We talk about rural decline as if it has been caused by forces of nature. We hear about globalization, automation, and improved efficiency as driving workers out of these areas and into cities. But I argue that each of the supposedly larger-than-life trends can always be traced back to policy choices — or the decision to refrain from making a policy intervention — and that those policy choices reflect subjective values that do not have to be accepted at face value.
For example, we talk about globalization as an irreversible thing that just happened. In fact, if we look back to the ’90s and beyond, there were widespread social movements of workers and residents fighting for their jobs and for their towns. The federal government told them it was all going to be OK and then entered into arrangements like the North American Free Trade Agreement, resulting in mass plant closures, layoffs, and displacement. Congress did also pass some protections for workers and establish trade adjustment assistance, but it seems safe to say that globalization was a substantial blow to the rural economy that was made by decision makers acting with agency.
Another piece of legal history that often goes missing is the legal history of transportation. There was a series of decisions over the ’70s, ’80s, and ’90s to stop requiring that common carriers to provide equitable, affordable service to rural communities. This, of course, meant service providers would subsequently engage in large-scale abandonment of rural regions, which helped contribute to rural isolation, a harder quality of life, and socioeconomic stagnation.
I say this to establish a couple of premises. Premise No. 1 is that the rural economy and way of life haven’t been dying; they’ve been actively undermined by a series of intentional policy decisions. Premise No. 2 is that this experiment in undermining and neglecting rural communities with the tacit or explicit hope that everyone in struggling regions will just leave hasn’t worked or worked out well for us as a society. I call this approach the Wasting of Rural America.

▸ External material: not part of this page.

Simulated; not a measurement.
{"formula": "La3Zn2Ge3", "space_group": "Cmcm", "property": "relaxed structure and formation energy", "method": {"name": "r²SCAN", "program": "dft", "known_error": "On alloys and other crystals with few anions or none in our tests, it missed measured formation enthalpies by 0.05 eV per atom and volumes by 1.5% on average. Its competing phases and elements may have used any of our builds. Put on one zero, their energies agreed within 0.13 meV per atom in nine of ten, but about one magnetic run in fifty ended in another state."}, "notes": ["A learned potential took the relaxation's first steps, and DFT finished it. No distortion of lower symmetry was looked for, except any that an order of spins or orbitals brings, so the crystal may be unstable against one.", "The hull is built from a list of measured and predicted phases of these elements, in the same method. Most of those were relaxed by a learned potential and then loosely by DFT, which in a few left the potential's cell as it was.", "The states at the Fermi level are averaged over about 0.1 eV.", "A label such as La1 counts that element's sites, in the structure's order.", "The formation energy is relative to double hcp La, hcp Zn and diamond Ge.", "Our list of phases has no other structure of this formula, so none was compared.", "r²SCAN can give a metal moments that are too large, or that the real one lacks, and can choose the wrong order."], "caution": "Some of these results are doubtful; see the notes after them.", "structure": {"cell": {"a": 4.349, "b": 11.721, "c": 14.88}, "sites": [["La", "4c", 0, 0.1433, 0.25], ["La", "8f", 0, 0.4281, 0.1089], ["Zn", "8f", 0, 0.2696, 0.5948], ["Ge", "4c", 0, 0.8488, 0.25], ["Ge", "8f", 0, 0.1325, 0.0459]], "relaxed_in": "r²SCAN", "before_relaxation": {"source": "a calculated one from the Alexandria database", "space_group": "Cmcm", "cell": {"a": 4.378, "b": 11.637, "c": 14.947}, "sites": [["La", "4c", 0, 0.1445, 0.25], ["La", "8f", 0, 0.4285, 0.1094], ["Zn", "8f", 0, 0.2706, 0.5954], ["Ge", "4c", 0, 0.8528, 0.25], ["Ge", "8f", 0, 0.1289, 0.045]]}}, "values": {"formation_energy_eV_per_atom": -0.763, "energy_above_hull_meV_per_atom": 74, "cohesive_energy_eV_per_atom": 4.06, "band_gap_eV": 0.0, "states_at_fermi_level_per_eV_per_atom": 0.22, "unenhanced_sommerfeld_coefficient_mJ_per_K2_per_mol_of_atoms": 0.53, "density_g_per_cm3": 6.7, "volume_Å3_per_atom": 23.7, "magnetic_order": "ferromagnetic", "kind_of_order_is_decided_in_this_method": false, "net_moment_μB_per_formula_unit": 0.9, "dimensions_of_bonding": 3, "is_polar": false, "nearest_neighbours_Å": {"Zn–Ge": 2.56, "La–Ge": 3.04}, "neighbours": {"La1": "5 Ge (2 at 3.04, 2 at 3.25 and 1 at 3.45 Å), 4 Zn at 3.33 Å and 6 La at 3.94 Å", "La2": "7 Ge at 3.16 to 3.59 Å, 4 Zn (2 at 3.18, 1 at 3.55 and 1 at 3.56 Å) and 4 La (1 at 3.65 and 3 at 3.94 Å)", "Zn": "4 Ge (2 at 2.56, 1 at 2.64 and 1 at 2.69 Å) and 6 La at 3.18 to 3.56 Å", "Ge1": "2 Zn at 2.69 Å (118° apart) and 7 La (4 at 3.16, 2 at 3.25 and 1 at 3.45 Å)", "Ge2": "3 Zn (2 at 2.56 and 1 at 2.64 Å) and 5 La (1 at 3.04, 2 at 3.25 and 2 at 3.37 Å) [1 more La at 3.59 Å]"}, "shortest_distances_of_other_pairs_Å": {"Ge–Ge": 3.39, "Zn–Zn": 3.59}, "lowest_mixture_of_other_formulas": [{"formula": "LaZnGe", "space_group": "P6_3/mmc", "share_of_atoms": 0.75, "formation_energy_eV_per_atom": -0.802, "structure_is_by_analogy": true}, {"formula": "LaGe", "space_group": "Cmcm", "share_of_atoms": 0.25, "formation_energy_eV_per_atom": -0.942, "structure_is_from": "the Materials Project"}], "energy_above_that_mixture_meV_per_atom": 74}, "notes_on_the_results": {"notes": ["The magnetic order is undecided, since a rougher run with opposed spins, which are slight within the atomic spheres, ended near or below parallel spins and wasn't followed up.", "It has no gap, as the valence and conduction bands overlap, by at least 0.43 eV."]}, "run_times": {"relaxation_and_ground_state": ["The learned potential PET-MAD, first guess at the structure, which DFT may not use (16 atoms): 16 s on 4 vCPUs (AMD EPYC).", "r²SCAN single point (16 atoms, 24 k-points, spin-polarised): 43 s on 4 vCPUs (Intel Xeon).", "r²SCAN single point, 11 runs: from 13 s (16 atoms, 180 k-points, light settings) to 79 s (16 atoms, 288 k-points, spin-polarised) on 16 vCPUs (Intel Xeon), summing to 7.2 min.", "r²SCAN relaxation, 2 runs (16 atoms, 120 k-points): 47 s (7 steps) and 62 s (spin-polarised, 6 steps) on 16 vCPUs (Intel Xeon).", "r²SCAN single point with band energies, 3 runs (16 atoms, 288 k-points, spin-polarised): from 69 s (bands at 17 k-points) to 2.1 min (bands at 130 k-points) on 16 vCPUs (Intel Xeon), summing to 4.5 min.", "Together these used 3.7 vCPU-hours."]}}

I’ve been exploring the arguments in support of more aggressive public interventions to try to change course in distressed rural regions. There are a few angles that we can approach it from. There is a moral component. To some people, at least, this feels wrong. Then there’s the pragmatic case, which is that by tackling geographic inequity or otherwise engaging more across the urban-rural spectrum, there is the potential to defuse rural political alienation and achieve more harmony in the national political atmosphere. Today, I’m looking at the case for intervening that’s even more urgent than both of these two arguments, and that’s the argument that our society and federal government need to intervene more aggressively to reshape the rural economy to ensure that we are able to survive climate change, in addition to tackling other pressing crises.
The idea that American society collectively needs rural regions and residents and workers to survive really complicates the idea that urbanization is benign, inevitable, and the way of the future. I argue that it offers helpful guidance to reconceptualize rural America as a commons. The idea is that rural America — and not just the natural resources in it — can be reconceptualized holistically as something we all need and need to manage better, which in turn helps guide the way forward for a more just and sustainable approach to governance.